Many are firmly fixed on the idea that making a loan recourse reduces default risk. Here is Greg Mankiw, for example:
How might the feds ensure repayment of these mortgages? One possibility is to make them recourse mortgages (that is, the lender would have recourse to the borrower's other assets, if the borrower defaults and the house value falls below the mortgage principal).
In my experience this is not the case; I've talked about why here. In a nutshell, there are factors far more influential than potential loss of other assets that drive borrower behavior (for example, ability to pay).
Another reason recourse is rarely pursued by lenders is because it is invariably a judicial process. Non-judicial foreclosures through trustee sales are just that – non-judicial, with a fixed time frames, no hearings, and precisely known fees. Once you get attorneys, judges, and even juries involved in a process, both costs and uncertainty escalate dramatically.
This is especially true when judges are on unfamiliar territory. Back in the early 1990’s while working for an income property lender we were in court many times every week getting receivers appointed. Ordinarily this kind of work is allocated within a county to one or two judges, and given any kind of volume the attorneys and judge quickly get on the same page as to what’s expected and what the results would be.
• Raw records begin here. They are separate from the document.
Estimates, from a fitted model

# ML-estimated band gap energy [eV]; ML-estimated melting point [kelvins]; ML-estimated energy of formation [eV/atom]
NiSb6Se8I4 = 1.18, 753, -0.26
Li₂ZrSi₅O₁₃ = 7.24, 1514, -3.2
Si₀.₉₆Cu₂Sn₀.₀₄S₃ = 2.30, 1183, -0.55
Mn0.97Co0.03Se = 2.99, 1582, -0.80
Ca₇Ge₆In₆O₂₈ = 4.29, 1965, -2.5
Tl₃AuIrCl₁₀ = 1.67, 575, -0.8
I4/m Sr₂LaNbS₆ = 1.62, 1652, -1.9
AlAgBr₄ = 4.56, 504, -1.1
AlSi₀.₈Ge₀.₂P₃ = 1.36, 1307, -0.42
CsB₃Se₅ = 2.69, 851, -0.50
Bi₀.₈In₁.₂Se₃ = 0.95, 1008, -0.47
BaTiN₂ = 1.64, 1951, -1.5
CuSiS₃ = 2.53, 1017, -0.63
Hf₀.₁Te₀.₉O₂ = 3.81, 1078, -1.4
TlSi₃PS₉ = 3.02, 937, -0.65
NiBr₂O₆ = 3.88, 678, -0.25
SrMg₁.₉₅Cd₀.₀₅Sb₂ = 1.27, 1485, -0.8
F-43m Zn₀.₉₈Hg₀.₀₂O = 2.88, 1985, -1.7
CuSO₃ = 3.18, 694, -1.1
CP₂.₈₈Ta₀.₁₂N₂I₁₃ = 1.92, 426, -0.04
Mg₃PAs = 1.39, 1690, -0.8
Mn0.15Zn0.85S = 3.49, 1634, -1.0
Cu₂Si(AuS₂)₂ = 2.04, 1116, -0.36
KH₂(BrO₃)₃ = 5.19, 467, -0.44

However, when the judge normally handling receiverships was on vacation, results were all over the map, because the substitute judge was not familiar with receiverships.
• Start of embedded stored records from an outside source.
Surrogate-model predictions for possibly hypothetical materials (not calculations)

According to ML-r²SCAN, Sn3 Ta1 Zr12 (Pmmm) has a ħω_p of 2.50 eV.

At the ML-r²SCAN level, Ru4 Sc5 Sm1 (P4/mmm) shows a ħω_p of 4.67 eV.

According to ML-r2SCAN+rVV10, Nb1 Se1 Te1 (P2_1/m) has a ħω_p of 2.71 eV.

According to ML-r²SCAN, Ag1 Ir1 W1 (Imm2) has a ħω_p of 5.82 eV.

According to ML-r²SCAN, Ca5Ti5In5Pd3 (P1) has a ħω_p of 1.36 eV.

According to ML-r²SCAN, Pt1 Ta8 Ti3 (P3m1) has a ħω_p of 2.96 eV.

At the ML-r²SCAN level, MgPd2Au (P4/mmm) shows a ħω_p of 5.94 eV.

At the ML-r²SCAN level, Mo8 Sb1 Si15 (P4mm) shows a ħω_p of 2.39 eV.

At the ML-r²SCAN level, Al8 Na2 Ru3 Th1 Zn9 (R-3m) shows a ħω_p of 3.10 eV.

According to ML-r²SCAN, Au1 Ba1 Sr1 Zn1 (F-43m) has a ħω_p of 4.64 eV.

At the ML-r²SCAN level, Al1 Pd1 Ti2 (P4/mmm) shows a ħω_p of 4.23 eV.

According to ML-r²SCAN, Rh2InPb3 (Fmm2) has a ħω_p of 3.48 eV.

At the ML-r²SCAN level, Ge2 N2 Rh3 Ru1 Sr2 (Cmcm) shows a ħω_p of 2.94 eV.

At the ML-r²SCAN level, Au2 Hg1 Pd9 (P4/mmm) shows a ħω_p of 5.05 eV.

At the ML-r²SCAN level, In4 La1 Rh2 Sr1 (Amm2) shows a ħω_p of 3.68 eV.

At the ML-r²SCAN level, Ba1 Ca9 Sr2 (P4/mmm) shows a ħω_p of 2.65 eV.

Processes and results also vary wildly between jurisdictions. Receiverships were routine in California, but almost impossible to obtain in Florida. A bankruptcy case which would have been resolved in 6 months in San Diego took 4 years and an appeal to the U.S. Supreme Court to resolve because it started out in Shreveport, Louisiana.
Finally, it is often the case that a lender’s effort to strip the borrower of their assets in addition to seizing the collateral gets a cool reception from judges and juries. From a recent MBA Newslink article:
Terry Hutchens, president of Hutchens, Senter & Britton, Fayetteville, N.C., told participants yesterday at the Mortgage Bankers Association's National Mortgage Servicing Conference and Expo that while lenders or mortgage servicing firms in the past might be given the benefit of the doubt in the event a home foreclosure case went to court, juries and judges in the current unfriendly judicial environment do not feel as inclined to cut mortgage firms or their attorneys any slack whatsoever.
"There has been a climate change," Hutchens said. "The pendulum has swung too far and we are not being treated fairly."
Recourse lending is not a panacea.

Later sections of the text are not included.